Don’t open your eyes just yet. Imagine seeing and hearing the marching bands from every high school in the city … accompanied by their schools’ cheerleading squads. And know that it wasn’t just the other schools’ bands and cheerleaders who turned out to support Memorial in this historic game. The head coaches of Evansville’s three other high schools – Bosse, Central and Reitz – joined the Tiger players and coaches on the sidelines. 

 

It’s easy to understand, really. After all … this was the national championship game in high school football!

 

“Our Dad told us all about that season and the game,” said Susie (Hargrave) Bell, Bob’s daughter. “The whole town came together to support Memorial in that game against McKeesport.”

 

The visiting team came from McKeesport, Pa., a sleepy little industrial town – at that time – on the outskirts of Pittsburgh, near where the Allegheny and Monongahela rivers converge to form the Ohio.

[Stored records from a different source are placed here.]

Simulation summary

| Crystal | Symmetry | Case | Method | Result |
|---|---|---|---|---|
| Ge5Si6C5 | Cm, monoclinic | under 12 GPa pressure | LDA | longest distance from C to its first shell of neighbours 2.143 Å; change in volume -10.36 % |
| Ti4CN3 | Cmmm, orthorhombic | +0.8% biaxial strain parallel to (010) | PBEsol | longest distance from C to its first shell of neighbours 2.121 Å; strain normal to the (010) plane -0.317 % |
| VTa3C4 | P2_1/m, monoclinic | +2% biaxial strain parallel to (001) | PBEsol | longest distance from C to its first shell of neighbours 2.268 Å; strain normal to the (001) plane -1.360 % |
| Ge2CSe6 | C222 | at 3 GPa | PBE | longest distance from C to its first shell of neighbours 1.992 Å; change in volume -8.132 % |
| Ge7C | C2/m, monoclinic | +0.75% biaxial strain parallel to (001) | PBEsol | longest distance from C to its first shell of neighbours 2.101 Å; strain normal to the (001) plane -0.455 % |
| MoZr3C4 | C2/m, monoclinic | under uniaxial strain of +3% in the [001] direction | PBEsol | longest distance from C to its first shell of neighbours 2.389 Å; mean transverse strain -0.653 % |
| Mo2TaCN2 | Cm, monoclinic | -1.6% biaxial strain parallel to (100) | PBEsol | longest distance from C to its first shell of neighbours 2.204 Å; strain normal to the (100) plane 0.922 % |
| W3TaTi4C4 | Cm, monoclinic | +1% biaxial strain parallel to (001) | r2SCAN | longest distance from C to its first shell of neighbours 2.178 Å; strain normal to the (001) plane -1.028 % |
| Zr2CSi | Pmmn, orthorhombic | under 1.5 GPa pressure | r2SCAN | longest distance from C to its first shell of neighbours 2.578 Å; change in volume -0.983 % |
| GeSiCSn | Pmm2, orthorhombic | under 4 GPa pressure | r2SCAN | longest distance from C to its first shell of neighbours 1.889 Å; change in volume -3.680 % |
| TiSiC2 | Cm, monoclinic | +1.2% biaxial strain parallel to (001) | PBE | longest distance from C to its first shell of neighbours 2.102 Å; strain normal to the (001) plane -0.891 % |
| Nb2CN | Imma | +1% uniaxial strain along [100] | PBE | longest distance from C to its first shell of neighbours 2.238 Å; mean transverse strain -0.273 % |
| PbSiC2 | Pmm2, orthorhombic | under 0.5 GPa pressure | rev-vdW-DF2 | longest distance from C to its first shell of neighbours 1.507 Å; change in volume -1.002 % |
| WSiC2 | Cm, monoclinic | under uniaxial strain of +1% in the [100] direction | r2SCAN | longest distance from C to its first shell of neighbours 2.179 Å; mean transverse strain -0.276 % |
| Si5C3Ge2 | Imm2 | +1% uniaxial strain along [001] | PBE | longest distance from C to its first shell of neighbours 1.936 Å; mean transverse strain -0.239 % |
| LiC | Immm, orthorhombic | -2% biaxial strain parallel to (001) | PBE | longest distance from C to its first shell of neighbours 1.255 Å; strain normal to the (001) plane 0.700 % |
| Ti8CN3 | P2/m | +3% uniaxial strain along [010] | r2SCAN | longest distance from C to its first shell of neighbours 2.124 Å; mean transverse strain -0.620 % |
| Ti3HfCN | Amm2, orthorhombic | under uniaxial strain of -3% in the [100] direction | PBEsol | longest distance from C to its first shell of neighbours 2.218 Å; mean transverse strain 0.678 % |
| Si6C5Ge | Cm, monoclinic | under uniaxial strain of -0.8% in the [001] direction | PBEsol | longest distance from C to its first shell of neighbours 1.990 Å; mean transverse strain 0.192 % |
| Ta2WC3 | C2/m | -0.5% biaxial strain in the (001) plane | PBEsol | longest distance from C to its first shell of neighbours 2.213 Å; strain normal to the (001) plane 0.389 % |
| NbTa5C6 | C2/m, monoclinic | under uniaxial strain of +1.6% in the [100] direction | r2SCAN | longest distance from C to its first shell of neighbours 2.265 Å; mean transverse strain -0.397 % |
| GeSi9C2 | Pm, monoclinic | under uniaxial strain of -1% in the [100] direction | PBEsol | longest distance from C to its first shell of neighbours 2.052 Å; mean transverse strain 0.287 % |
| GeC5Si2 | Cm, monoclinic | under uniaxial strain of -2% in the [100] direction | r2SCAN | longest distance from C to its first shell of neighbours 2.011 Å; mean transverse strain 0.225 % |
| Sn2Si3CGe4 | Imm2, orthorhombic | +1% biaxial strain parallel to (001) | r2SCAN | longest distance from C to its first shell of neighbours 2.319 Å; strain normal to the (001) plane -0.794 % |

Computed values

We ran PBEsol on Cu2InAlO4 (space group P-6m2) and found that its cell length a is 3.069 angstrom, its c-axis lattice parameter is 23.07 angstrom, its calculated density is 5.874 g/cm3, its mean distance to the closest neighbouring atom is 1.894 angstrom, its min. Cu–1NN distance is 1.835 angstrom and its maximum first-shell bond length around copper is 1.844 angstrom. We ran PBEsol on CsCl-type LiHg (remark: doubtful) and found that its mean distance to the closest neighbouring atom is 2.840 angstrom and its mean Hg-site bond distance (CN = 8) is 2.840 angstrom. When monoclinic Bi2AuCuS4 (space group Pm) is calculated with PBEsol, the cell length a is 6.385 angstrom, the unit-cell edge length b is 4.002 angstrom, the c-axis lattice parameter is 6.985 angstrom, the calculated density is 7.507 g/cm3, the mean distance to the closest neighbouring atom is 2.453 angstrom and the lattice angle β of the conventional cell is 90.36 °. When cubic Ga3Li (space group Pm-3m) is calculated with PBE, the volume per atom is 17.0 Å³ per atom. When a two-dimensional (2D) nanosheet of TaWTe4 (ε_biax = +2% in plane) is calculated with PBEsol, the mean distance to the closest neighbouring atom is 2.745 angstrom, the vertical height h between the lowest and highest atoms is 3.735 angstrom, the min. W–1NN distance is 2.728 angstrom and the maximum first-shell bond length around tungsten is 2.755 angstrom. We ran r²SCAN on a two-dimensional (2D) nanosheet of WSSe and found that its conduction-band effective mass is 0.32 m₀. We ran PBEsol on orthorhombic BaSi6N8 (space group Imm2) and found that its ε(0) is 11.9. We ran MS2 on hexagonal Mn5Sn3 (space group P63/mcm) and found that its net spin moment is 2.00 Bohr magnetons per atom. When Mn5Sn3 (hexagonal NiIn type, P63/mmc) is measured, the saturation moment per atom is 0.769 μB. We ran PBEsol on orthorhombic W2MoSi6 (space group C222) (-1% equibiaxial strain in (001)) and found that its maximum first-shell bond length around tungsten is 2.633 angstrom and its perpendicular strain ε⊥ along the (001) normal is 0.656 %. When Mg4GaSb (space group R-3m) is calculated with PET-OMAD-S (machine-learned potential), the bulk elastic modulus is 44 GPa. We ran WC on cubic La2CoSnO6 (space group Fm-3m) (P = 10 GPa) and found that its DOS near EF (about ±0.2 eV) is 0.155 states/eV per atom and its largest atomic spin magnetic moment is 0.000 Bohr magnetons. We ran LDA on alpha-caesium tin bromide (-0.5% equibiaxial strain in (110)) and found that its calculated bandgap energy is 0.19 eV. We ran revTPSS on cubic perovskite PbSnO3 (space group Pm-3m) (at 5 GPa) and found that its polycrystalline shear modulus in the Voigt-Reuss-Hill approximation is 95.60 GPa, its aggregate Young's modulus Y (VRH) is 245.8 GPa, its elastic modulus C11 is 348.4 GPa, its elastic modulus C12 is 112.7 GPa and its elastic modulus C44 is 83.08 GPa. When monoclinic ordered SnS0.5Se1.5 (space group C2/m) (+2% equibiaxial strain in (100)) is calculated with PBE+D3(BJ), the calculated minimum vertical band gap is 0.378 eV. When α-CsPbI3 (space group Pm-3m) is calculated with LDA, the volume per atom is 46.5 Å³ per atom. Experiment gives CsPbI3 (Pnma) a volume of 44.51 Å³/atom (295 K, diffraction). When rhombohedral In2GaAlO6 (space group R3) is calculated with PBE, the volume per atom is 11.4 Å³ per atom. When cubic perovskite SnHfO3 is calculated with PBEsol, the ΔEf is -2.50 eV atom⁻¹. When rhombohedral Mg4MnO6 (space group R-3c) is calculated with r²SCAN, the net spin moment is 0.00 Bohr magnetons per atom. When hexagonal La3In (space group P63/mmc) is calculated with AM05, the calculated bandgap energy is 0.00 eV. Measurements on La3In (Pm-3m) find a band gap of 0 eV (a metal, no gap). When hexagonal caesium bromide (CsBr) (space group P63/mmc) is calculated with PBEsol, the volume per atom is 57.7 Å³ per atom. When rhombohedral SbFeO3 (space group R3m) (+1.5% [0001] uniaxial strain) is calculated with HSE06, the largest atomic spin magnetic moment is 4.135 Bohr magnetons. When rhombohedral Mo6SnS8 (space group R-3) (+0.8% [0001] uniaxial strain) is calculated with PBEsol, the volume per atom is 17.9 Å³ per atom. In the lab, unstrained Mo6SnS8 (R-3) shows a volume of 18.54 Å³/atom (diffraction). When tetragonal Ga4PBi2Sb (space group I-42m) (+4.5% [001] uniaxial strain) is calculated with PBEsol, the strain-induced change in total energy is 9.241 meV atom⁻¹ and the uniaxial stress (+ tensile, − compressive) is 2.506 GPa. We ran PBE+D3(BJ) on tetragonal ordered Mg0.5Hg0.5Cl2 (space group P-4m2) and found that its calculated minimum vertical band gap is 2.406 eV.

McKeesport is, literally, on the banks of the Monongahela.

 

Maybe it was something in the water that season. Memorial went undefeated, and only two of its 10 opponents actually scored points on the Tigers. One scored six points, the other seven. Memorial shut out the other eight squads and, by the end of the regular season, had outscored opponents by a combined 471-13.

 

In a November 2006 feature, Evansville Courier & Press sportswriter Dave Johnson wrote about the local papers’ all-city teams in 1937. “The Evansville newspapers didn't have a problem in picking their all-city football team in 1937,” he wrote. “For the first and only time, both the morning Courier and the afternoon Evansville Press put Memorial's entire starting 11 on their 11-man all-city squads.”

 

With that kind of talent on a dominating, undefeated team, it seems only natural that the Tigers seek out a chance to play for some kind of national championship. Hargave’s daughter Susie recalls that then-Evansville mayor William H. Dress knew the mayor of McKeesport at that time. Historical records indicate his name was George H. Lysle.

 

Whether that acquaintance or something else led to those Tigers – yes, they were and still are Tigers – traveling to Southwest Indiana for a date with the Memorial Tigers is a fact long lost to history, but there is no doubt that the two teams met in the Reitz Bowl on that fateful December Saturday in 1937.

 

History calls it the “mythical” national championship because there was nothing in place to recognize high school athletes and teams on the national level in the 1930s. To offer some additional perspective – television came along 11 years after this game.

 

Nothing, however, is mythical about the outcome. Memorial beat McKeesport, 21-0, ending the Western Pennsylvania-based Tigers’ 26-game winning streak.

 

In that November 2006 feature, Johnson was previewing a dinner called “Beginning the Tradition,” which honored the 1937 Memorial team. He reported that Hargrave and teammates Oscar Harte and John Hauck would attend the event.

 

He also included this analysis of the 1937 team from Hargrave, who started at quarterback and safety (on defense), and also returned punts: “We were pretty good.”

 

CUTLINE

Father Alex Zenthoefer, third from left, and Father Christopher Droste, fifth from left, join friends and families of Wayne Henning and the late Bob Hargrave during the Aug. 9 dedication ceremony for Henning Stadium and Hargrave Field at Reitz Memorial High School.